Translate that. The people who most need to follow through on their goals are the people who get the smallest benefit from AI-assisted goal-setting. They get the cleaner SMART scoring and a smaller share of the actual doing.
If you're running a team that has quietly let AI into the goal-setting process, pull it back out this quarter. Run the next OKR cycle with no model in the drafting room — only in the editing room, and only after the person has committed in their own words to what they are going to do. The wording will be rougher. The follow-through will be better. That is the trade the data is asking you to make, and it is the trade most leadership teams are currently making in the wrong direction.

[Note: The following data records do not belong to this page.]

Cs3 Na1 P8 S14 (space group No. 72) was studied in ML-r2SCAN+rVV10, where its mean electron effective mass equals 2.52 electron masses.
Within ML-r2SCAN meta-GGA, Mg1 S8 V4 (space group No. 216) is found to have a mean electron effective mass of 2.44 electron masses.
Ge6 N8 Sr1 (space group No. 44) was studied in ML-r2SCAN meta-GGA, where its mean electron effective mass equals 1.03 electron masses.
Within ML-r2SCAN meta-GGA, B1 K1 Na1 O3 Rb1 (space group No. 1) is found to have a mean electron effective mass of 0.51 electron masses.
Within ML-r2SCAN meta-GGA, O7 Os1 Y3 (space group No. 20) is found to have a mean electron effective mass of 1.63 electron masses.
OH4Mg(OH3)F3·OH3 (space group No. 19) was studied in ML-r2SCAN+rVV10, where its mean electron effective mass equals 0.60 electron masses.
In2 N7 P3 (space group No. 5) was studied in ML-r2SCAN meta-GGA, where its mean electron effective mass equals 0.58 electron masses.
C30H16CuN6O2 (space group No. 2) was studied in ML-r2SCAN+rVV10, where its mean electron effective mass equals 9.5 electron masses.
Within ML-r2SCAN+rVV10, AlPO3 (space group P21) is found to have a mean electron effective mass of 1.25 electron masses.
Within ML-r2SCAN meta-GGA, B1 Cs1 H4 (space group No. 137) is found to have a mean electron effective mass of 0.74 electron masses.
Within ML-r2SCAN+rVV10, Al4 Bi1 Na1 Te8 (space group No. 160) is found to have a mean electron effective mass of 0.31 electron masses.
Within ML-r2SCAN meta-GGA, Bi1 Cu2 Li1 O4 (space group No. 129) is found to have a mean electron effective mass of 1.90 electron masses.
Within ML-r2SCAN+rVV10, Y2PuMnTe5 (space group C2) is found to have a mean electron effective mass of 7.6 electron masses.
F4 O1 Os1 (space group No. 176) was studied in ML-r2SCAN+rVV10, where its mean electron effective mass equals 24.9 electron masses.
Within ML-r2SCAN meta-GGA, Hf15 O32 Pd1 (space group No. 1) is found to have a mean electron effective mass of 12.5 electron masses.
Within ML-r2SCAN meta-GGA, CaSn2O4 (space group Imma) is found to have a mean electron effective mass of 0.67 electron masses.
Estimates, from a fitted model

For each compound: ML-estimated band gap [electron volts]; ML-estimated volume per atom [Å³]; ML-estimated shear modulus [GPa]
Ba2AsHCl2 1.85 27.9 16.2
Cu2Ge4MnP10Zn3 1.23 19.00 44.7
F-43m Zn0.9Ga0.1Se 2.52 22.8 28.1
Bi2Cl8O7 2.67 22.4 8.3
Cs2Cd0.4Zn0.6Bi2S5 1.76 30.1 13.3
LaScS3 2.20 22.4 37.5
Rb1.8Cs0.2N3I 4.50 27.1 8.0
Ba3CoFe4HoO12 1.86 13.34 55
H10C3.6Si0.4N8O3 4.96 9.17 7.1
Hf0.54Ti0.46Se2 0.34 23.2 23.6
Ba2NiO7Si2 4.76 14.64 44.1
Ce2O13S2Te2 3.55 14.64 26.7
Sm3TiO7 3.47 13.68 76
P-42m Cu1.222Ga5.187Se7.531Te0.06 1.67 23.4 26.7
Si0.8Sn0.2 0.79 22.5 51
O3SeZn4 2.43 14.26 37.5
EuLi2S4Si 2.68 20.2 25.5
CaN2SrZn 1.89 17.31 44.6
KO9P3Sr 7.60 14.47 24.8
Al0.6Ga0.4Sb 1.31 28.8 31.4
GePr2S5 2.38 22.8 30.1
Cs0.99K0.01LaS2 3.80 32.4 21.7
Sr0.84Pb0.16Se 2.33 29.8 27.9
MgO3Zr 5.97 11.21 93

A fitted model's guesses for materials that may not exist (not first-principles results).

Calculations on the ScPd/diamond(110) metal-semiconductor junction with ML-r2SCAN yield an interface energy of 3.2 J/m². Calculations on ScRh on 6H-SiC(0001) with ML-r2SCAN yield an interface energy of 1.7 J/m². Calculations on the CoSi/CdZnTe₂(001) metal-semiconductor junction with ML-r2SCAN yield an interface energy of 1.8 J/m². With ML-r2SCAN, we obtain for the VGe₂/GaN(10-10) metal-semiconductor junction an interface energy of 1.6 J/m². Calculations on the Y₃Si₅/β-Ga₂O₃(010) metal-semiconductor junction with ML-r2SCAN yield an interface energy of -1.6 J/m². Calculations on the ScGa₂/Ga₂AsSb(001) metal-semiconductor junction with ML-r2SCAN yield an interface energy of 0.5 J/m². With ML-r2SCAN, we obtain for Nb3Ga on ZnO(000-1) an interface energy of -1.5 J/m². With ML-r2SCAN, we obtain for Zr2Ni on BeTe(110) an interface energy of 0.1 J/m².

A (100)-oriented surface of La₅Mg₂Pt₈O₆ (P4₂/mcm) was studied in ML-r2SCAN, where its surface energy per unit area equals 1.13 J m⁻².
Within ML-r2SCAN, Ca₃CdMgAs₂S₂ (R3m) is found to have a formation enthalpy of -1.57 eV/atom.
Within ML-r²SCAN+rVV10, tetragonal Ba₂ZnN₂ (110) covered by orthorhombic TiSi (001) (remark: this method failed a lab check) is found to have a work of separation of 1.71 J m⁻².
RbZnNpS₃ (Cmcm) was studied in ML-r²SCAN and r²SCAN+rVV10, where its ion-clamped dielectric constant equals 5.11.
A (100)-oriented surface of MgCu₄Fe (Cmmm) was studied in ML-r2SCAN, where its E_vac − E_F equals 4.34 eV.
NaAl₃Te₅ (C2/m) was studied in ML-r²SCAN+rVV10, where its formation enthalpy equals -0.63 eV/atom.
Within ML-r²SCAN+rVV10, CsRb₂TlCl₄ (P2/m) is found to have an effective mass (holes) of 4.3 m0.
Within ML-r2SCAN, HfW2Au2 (I4/mmm) is found to have an estimated E_gap of 0.00 eV.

This finding does not say AI is bad at goal-setting. It says AI is too good at it in the wrong way. The model produces an artifact more polished than the human is invested in. The polish is the bug. Polish someone did not earn slides off them in two weeks.
Three things change for anyone running a team that uses AI in performance settings.
Stop having AI write the OKRs. The OKR document is not the point. The OKR is a forcing function for the person to decide what they are going to commit to. The minute the wording arrives pre-written, you have lost the function. The deliverable looks better and dies sooner.
Stop using AI to draft development plans inside 1:1s. The reason a manager spends time helping a report shape their own plan is not to produce a tidy document. It is to make the report own the plan. Outsource the writing, you have already outsourced the ownership.
Stop assuming a higher-quality artifact is a better artifact. Most management work is not about the artifact. It is about who decided. SMART criteria are a useful summary of what a goal should look like once a person has decided to do it. They are a terrible substitute for the deciding.
The broader frame is the one to keep. The AI productivity literature has spent two years measuring output quality — did the model help you write a better email, a better plan, a better draft? It has spent much less time measuring whether the person whose name is on the deliverable will actually do anything in response to it. Output quality and downstream behavior are not the same variable. We have been treating them as if they were.
AI is fluent at wording and bad at meaning. Fluency without ownership is a hollow object — a clean sentence sitting in a document nobody is going to live by.
Set the goal yourself, even if it comes out messy.
The messy version is the one that moves.